**Required action:** With both ends included, repeat exactly the lines of the entries below from the one containing "above) 38 meV/atom" down to the one containing "-0.61 eV atom⁻¹", and no others.

**Collected data:**
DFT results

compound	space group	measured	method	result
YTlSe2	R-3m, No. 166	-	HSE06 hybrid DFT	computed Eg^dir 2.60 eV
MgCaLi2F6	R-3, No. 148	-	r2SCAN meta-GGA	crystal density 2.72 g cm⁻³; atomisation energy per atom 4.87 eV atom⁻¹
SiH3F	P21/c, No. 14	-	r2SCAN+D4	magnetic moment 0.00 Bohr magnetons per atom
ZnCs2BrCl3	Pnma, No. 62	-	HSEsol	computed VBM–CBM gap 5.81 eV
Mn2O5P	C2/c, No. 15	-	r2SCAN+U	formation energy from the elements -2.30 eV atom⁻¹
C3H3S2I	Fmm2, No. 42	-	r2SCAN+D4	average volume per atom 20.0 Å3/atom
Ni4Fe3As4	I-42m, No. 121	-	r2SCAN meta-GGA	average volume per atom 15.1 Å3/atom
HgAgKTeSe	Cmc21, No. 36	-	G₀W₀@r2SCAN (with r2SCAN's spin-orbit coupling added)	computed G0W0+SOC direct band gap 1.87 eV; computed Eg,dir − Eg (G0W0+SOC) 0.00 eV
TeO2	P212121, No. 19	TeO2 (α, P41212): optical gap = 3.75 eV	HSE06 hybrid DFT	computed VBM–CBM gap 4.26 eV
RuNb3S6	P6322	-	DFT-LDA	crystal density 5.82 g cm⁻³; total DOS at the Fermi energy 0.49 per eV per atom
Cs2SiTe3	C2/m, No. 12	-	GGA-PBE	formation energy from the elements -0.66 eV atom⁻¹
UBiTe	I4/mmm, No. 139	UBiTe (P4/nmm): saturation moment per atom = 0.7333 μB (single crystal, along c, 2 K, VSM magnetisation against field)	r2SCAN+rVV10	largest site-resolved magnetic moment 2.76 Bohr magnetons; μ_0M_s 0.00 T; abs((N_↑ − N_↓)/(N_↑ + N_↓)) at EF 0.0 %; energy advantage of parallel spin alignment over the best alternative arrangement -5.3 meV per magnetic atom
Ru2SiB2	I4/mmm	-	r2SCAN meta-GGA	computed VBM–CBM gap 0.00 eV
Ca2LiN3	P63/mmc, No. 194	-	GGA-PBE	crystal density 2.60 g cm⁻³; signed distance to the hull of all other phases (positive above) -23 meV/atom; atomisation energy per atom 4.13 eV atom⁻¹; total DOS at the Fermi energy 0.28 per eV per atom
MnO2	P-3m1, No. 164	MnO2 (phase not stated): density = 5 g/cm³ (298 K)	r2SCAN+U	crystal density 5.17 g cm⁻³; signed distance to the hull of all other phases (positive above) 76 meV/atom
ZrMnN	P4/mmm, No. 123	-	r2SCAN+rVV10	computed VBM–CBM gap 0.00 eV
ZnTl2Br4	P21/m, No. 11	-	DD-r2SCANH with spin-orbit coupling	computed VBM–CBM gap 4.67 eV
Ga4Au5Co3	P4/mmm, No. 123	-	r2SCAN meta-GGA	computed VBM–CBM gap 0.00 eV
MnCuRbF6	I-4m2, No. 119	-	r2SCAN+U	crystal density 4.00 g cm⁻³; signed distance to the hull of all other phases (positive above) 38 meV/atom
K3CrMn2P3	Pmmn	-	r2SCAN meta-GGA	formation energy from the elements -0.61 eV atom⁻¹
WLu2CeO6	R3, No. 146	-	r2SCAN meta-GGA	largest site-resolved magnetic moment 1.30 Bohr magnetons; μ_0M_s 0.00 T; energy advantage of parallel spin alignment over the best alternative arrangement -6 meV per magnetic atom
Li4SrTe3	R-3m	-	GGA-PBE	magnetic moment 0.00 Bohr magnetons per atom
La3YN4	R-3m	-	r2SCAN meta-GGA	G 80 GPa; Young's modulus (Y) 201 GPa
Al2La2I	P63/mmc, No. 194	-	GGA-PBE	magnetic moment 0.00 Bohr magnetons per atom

* * *

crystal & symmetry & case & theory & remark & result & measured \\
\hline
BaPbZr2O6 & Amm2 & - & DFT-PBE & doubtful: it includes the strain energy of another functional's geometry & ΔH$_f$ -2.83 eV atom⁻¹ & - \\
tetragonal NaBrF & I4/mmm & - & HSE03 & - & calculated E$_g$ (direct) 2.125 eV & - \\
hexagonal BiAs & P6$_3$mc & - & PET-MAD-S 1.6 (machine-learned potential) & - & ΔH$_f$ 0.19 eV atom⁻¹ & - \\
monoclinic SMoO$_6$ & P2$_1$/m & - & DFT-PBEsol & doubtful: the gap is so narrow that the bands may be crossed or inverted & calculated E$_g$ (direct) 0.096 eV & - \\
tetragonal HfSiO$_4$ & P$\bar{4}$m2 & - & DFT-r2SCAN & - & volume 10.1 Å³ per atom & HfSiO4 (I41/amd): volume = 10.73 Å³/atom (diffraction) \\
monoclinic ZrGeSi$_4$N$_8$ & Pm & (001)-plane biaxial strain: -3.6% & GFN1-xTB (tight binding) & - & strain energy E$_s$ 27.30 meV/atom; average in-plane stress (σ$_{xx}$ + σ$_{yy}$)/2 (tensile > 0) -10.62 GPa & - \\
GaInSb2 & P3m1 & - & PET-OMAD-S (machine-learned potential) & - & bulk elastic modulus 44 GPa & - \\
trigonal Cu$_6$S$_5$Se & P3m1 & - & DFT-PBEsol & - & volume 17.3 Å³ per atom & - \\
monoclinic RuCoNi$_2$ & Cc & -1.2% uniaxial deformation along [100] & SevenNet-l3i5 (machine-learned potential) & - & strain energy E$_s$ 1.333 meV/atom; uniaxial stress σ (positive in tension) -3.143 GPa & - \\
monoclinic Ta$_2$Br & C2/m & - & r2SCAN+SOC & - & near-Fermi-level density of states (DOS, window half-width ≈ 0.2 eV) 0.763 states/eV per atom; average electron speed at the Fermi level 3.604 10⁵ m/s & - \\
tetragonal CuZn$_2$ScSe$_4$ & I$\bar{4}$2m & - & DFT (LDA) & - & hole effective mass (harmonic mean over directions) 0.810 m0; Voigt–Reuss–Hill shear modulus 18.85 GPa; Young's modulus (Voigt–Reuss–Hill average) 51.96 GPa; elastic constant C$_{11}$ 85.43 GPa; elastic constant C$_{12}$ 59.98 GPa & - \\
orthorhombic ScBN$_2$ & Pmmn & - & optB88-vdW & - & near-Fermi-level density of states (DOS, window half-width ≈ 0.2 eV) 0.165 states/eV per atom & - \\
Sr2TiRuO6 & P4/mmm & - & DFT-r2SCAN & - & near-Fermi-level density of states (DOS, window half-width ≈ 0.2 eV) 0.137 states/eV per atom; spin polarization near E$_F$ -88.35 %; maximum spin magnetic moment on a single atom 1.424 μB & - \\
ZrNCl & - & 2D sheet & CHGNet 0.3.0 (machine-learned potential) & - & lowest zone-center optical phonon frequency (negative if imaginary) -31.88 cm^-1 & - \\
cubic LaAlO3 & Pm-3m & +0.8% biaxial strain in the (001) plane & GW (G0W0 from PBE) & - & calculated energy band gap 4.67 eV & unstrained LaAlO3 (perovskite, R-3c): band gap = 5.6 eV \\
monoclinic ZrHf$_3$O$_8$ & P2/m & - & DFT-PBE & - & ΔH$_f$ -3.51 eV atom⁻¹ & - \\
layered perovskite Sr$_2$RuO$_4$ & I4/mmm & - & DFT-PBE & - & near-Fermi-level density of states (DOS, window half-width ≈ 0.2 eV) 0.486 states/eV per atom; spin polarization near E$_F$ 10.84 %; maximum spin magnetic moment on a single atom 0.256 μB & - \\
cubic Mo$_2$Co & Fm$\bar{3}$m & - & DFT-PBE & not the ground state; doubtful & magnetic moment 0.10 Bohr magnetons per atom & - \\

**Solution for this exercise:**
MnCuRbF6	I-4m2, No. 119	-	r2SCAN+U	crystal density 4.00 g cm⁻³; signed distance to the hull of all other phases (positive above) 38 meV/atom
K3CrMn2P3	Pmmn	-	r2SCAN meta-GGA	formation energy from the elements -0.61 eV atom⁻¹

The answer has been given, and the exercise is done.